For API authentication, Laravel Sanctum will be used. In a production grade implementation, we also want to use SSL/TLS to encrypt request/response traffic. Another consideration is the load balancer sitting in front of the Analytics REST API which serves as a mask for the IP of the REST API.

Technology Stack

  • Message broker: Apache Kafka
  • Database: a NoSQL database such as MongoDB
  • Analytics REST API: Laravel. This is chosen based on what the team is already familiar with. No learning curve involved.
  • Consumer: a console command running in the Analytics REST API app

Installation

  • Run git clone https://github.com/firstCodeOutlaw/jetstream-take-home.git to clone this repo
  • cd into jetstream-take-home directory
  • copy .env.example file into .env
  • Log on to https://bugsnag.com. Create a free account and get your API key. Use that as the value for the BUGSNAG_API_KEY env variable
  • Open a terminal and run ./vendor/bin/sail up to start all Docker containers
  • Open another terminal and run ./vendor/bin/sail php artisan key:generate to generate an app key for the Laravel application
  • To start the Kafka consumer, open another terminal and run ./vendor/bin/sail php artisan app:kafka-consume.
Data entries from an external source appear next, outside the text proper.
Machine-learning estimates for real and hypothetical materials (not calculations).

When C12H14N2S6 (space group P-1) is calculated with ML-r²SCAN, the hole effective mass m$_h$* is 5 m_e.

When AlSbTe (space group #198) is calculated with ML-r²SCAN, the bulk modulus B$_0$ is 48 GPa.

When Cs$_2$K$_2$NaLiP$_2$O$_8$ (space group #2) is calculated with ML-HSEsol, the estimated bandgap energy is 6.2 eV.

We ran ML-r²SCAN on Sr$_5$Li$_3$Mg$_2$PtO$_9$ (space group #121) (for T = 300 K) and found that its isotope-pure lattice thermal conductivity (LTC) is 2.8 W/(m·K).

When O-terminated diamond(100) with a Lu$_5$Si$_3$ overlayer is calculated with ML-r²SCAN, the γ$_{int}$ is -5.3 J/m².

We ran ML-PBEsol on the Ni$_2$Ge(001) surface (space group #2) and found that its specific surface energy is 1.6 J/m².

When Ga$_2$Mn$_3$AlSi$_4$ (space group #115) is calculated with ML-r²SCAN, the ħω_p is 2.3 eV.

When the Tb$_3$Sc$_2$Co$_2$(100) surface (space group #15) is calculated with ML-r²SCAN, the vacuum work function is 2.8 eV.

When the GaSb/In$_{0.3125}$Al$_{0.375}$Ga$_{0.3125}$As$_{0.6875}$Sb$_{0.3125}$ heterojunction, (001) orientation, at the in-plane lattice constant of InP is calculated with ML-HSE06+SOC (remark: this method failed a lab check), the ΔE$_c$ (In$_{0.3125}$Al$_{0.375}$Ga$_{0.3125}$As$_{0.6875}$Sb$_{0.3125}$ relative to GaSb) is -0.3 eV.

When Ba$_3$TiGa$_2$ (space group #62) is calculated with ML-r²SCAN, the estimated bandgap energy is 0.0 eV.

When amorphous Y31Mn26Zr22Si21 oxide is calculated with ML-r2SCAN+rVV10 (remark: a learned potential made the glass), the formation energy per atom (E$_{form}$) is -3.2 eV atom⁻¹.

We ran ML-HSE06+SOC on the GaP/Cd$_{0.8125}$Mg$_{0.1875}$S heterojunction, (001) orientation, at the in-plane lattice constant of Al$_{0.5625}$Ga$_{0.4375}$P (remark: this method failed a lab check) and found that its ΔE$_v$ (GaP relative to Cd$_{0.8125}$Mg$_{0.1875}$S) is 0.9 eV.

It should start listening for messages published to analytics topic in the Dockerized Kafka instance.
  • Start a tinker shell in another terminal using ./vendor/bin/sail php artisan tinker, and run the four commands below to publish productRated and productSold messages to analytics topic:
  • use Junges\Kafka\Facades\Kafka; use Junges\Kafka\Message\Message; $message = new Message(body: ['event_name' => 'productRated', 'name_of_product' => 'Product X', 'product_id' => 1, 'rating' => 4, 'category' => 'Software']); Kafka::publishOn('analytics')->withMessage($message)->send();
    use Junges\Kafka\Facades\Kafka; use Junges\Kafka\Message\Message; $message = new Message(body: ['event_name' => 'productRated', 'name_of_product' => 'Product X', 'product_id' => 1, 'rating' => 5, 'category' => 'Software']); Kafka::publishOn('analytics')->withMessage($message)->send();
    
    use Junges\Kafka\Facades\Kafka; use Junges\Kafka\Message\Message; $message = new Message(body: ['event_name' => 'productSold', 'name_of_product' => 'Product A', 'product_id' => 3, 'no_of_units' => 20, 'amount' => 2000]); Kafka::publishOn('analytics')->withMessage($message)->send();
    use Junges\Kafka\Facades\Kafka; use Junges\Kafka\Message\Message; $message = new Message(body: ['event_name' => 'productSold', 'name_of_product' => 'Product A', 'product_id' => 3, 'no_of_units' => 10, 'amount' => 1000]); Kafka::publishOn('analytics')->withMessage($message)->send();
    
  • Open Postman or any REST API client of choice to check total products sold in the last hour and average product ratings.
  • Endpoint Name URL HTTP Method Sample Response
    Average Product Ratings http://localhost/api/product/rating/1 GET { "total": 3000 }
    Total Product Sales in the Last Hour http://localhost/api/product/sale/3 GET { "average_rating": 4 }
  • There are a few feature tests in /tests/Feature/. You may open a terminal and run ./vendor/bin/sail php artisan test to run the tests.

License

The is open-sourced software licensed under the MIT license.